Post G24-020: (Not quite the) driest June on record.

Posted on June 30, 2024

 

Today is one of those sultry summer days where Nature just can’t quite seem to make up its mind to rain.  Or not.  It’s overcast, humid, hot, and windless.

Not that a little bit of rain is going to make much difference at this point.  My garden water barrels have been empty for most of June.

June 2024 is going to be the second-driest June on record in this area.  The records, in this case, go back to circa 1960, for Dulles Airport.  Even if it does finally manage to rain, it’s not going to rain enough to change that.
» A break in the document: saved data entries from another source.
* Fe2NiZnC (P4/mmm): HSE (remark: doubtful: the run may have ended in a false, metastable or unconverged electronic or spin state) enthalpy of mixing ΔH_mix from the Pm-3m end members Fe3ZnC and Ni3ZnC -49.58 meV atom⁻¹
* Fe3Ni3Zn2C2 (Fmmm): HSE (remark: doubtful: the run may have ended in a false, metastable or unconverged electronic or spin state) enthalpy of mixing ΔH_mix from the Pm-3m end members Fe3ZnC and Ni3ZnC -54.28 meV atom⁻¹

1. cadmium indate (P4̄2m): SevenNet-l3i5 (machine-learned potential) lowest optical phonon at the zone centre (negative if imaginary) 76.70 cm⁻¹
2. Cu3 Ga2 Zn1 (P4/mmm): PET-OMat-S (machine-learned potential) lowest optical phonon at the zone centre (negative if imaginary) 76.67 cm⁻¹
3. LaSeF (P-6m2): B3PW91 calculated band gap 2.61 eV [lab value: LaSeF (P4/nmm): band gap = 2.3 eV (powder, diffuse reflectance)]
4. C1 F2 N2 Sr2 (P3̄m1), -0.5% uniaxial strain parallel to [11̄00]: optB88-vdW lowest optical phonon at the zone centre (negative if imaginary) 67.63 cm⁻¹
5. Ba4 Ge1 P1 (P4/mmm): PET-MAD-S 1.6 (machine-learned potential) bulk modulus 29 GPa
6. Zr2Nb2CO3 (Cmmm): HSE calculated band gap 0.00 eV
7. Nb1 Pd5 Zn1 (P4/mmm): r²SCAN volume 15.6 Å³ per atom
8. Pd2Cd5Ag (Cmmm): r²SCAN+SOC formation energy -0.25 eV per atom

According to NOAA, Dulles Airport (one of the weather stations of record for my area) has received a total of just 0.69 inches of rain, so far, this June:

Source:  Weather Underground, historical weather for Vienna VA

National weather service monthly precipitation data (Google link for Dulles) show the following:

For Washington, DC, the NOAA precipitation record goes back to the 1930s.  There, 2024 is shaping up to be the third-driest June, edged out by 1988 (as above) and by 1940.

Dry, no matter how you squeeze it.


Conclusion

If if have learned nothing else from back-yard vegetable gardening, it’s that I would surely starve if I had to grow my own food. 

So far this year, I’ve had poor yields of peas, potatoes, and garlic.  My 100-square-foot potato bed yielded just under 50 pounds of potatoes, most of which were small (but still edible) potatoes.   (Thus giving me the potato yield assumed in the movie The Martian, see Post G23-016.  If I eat 2000 calories per day, my 100-square-foot potato bed generated enough food for nine days.)  For my garlic, I suspect I’ll be lucky to end up with a half- ounce of usable garlic per square foot, from a roughly 64-square-foot bed.

And now, my little patch of garden is surviving courtesy of my municipal water supply.  Absent that, pretty much everything in the garden would be dead, given the drought.

On the plus side, my investment in surface-laid irrigation is paying off (e.g., Post G22-027).  Right now, I’m using a mix of 1/2″ dripline, 1/2″ drip tape, and some “bubblers”.  To water my garden, I dial in an hour on my hose timer, and walk away.  Beats the heck out of toting watering cans in the heat.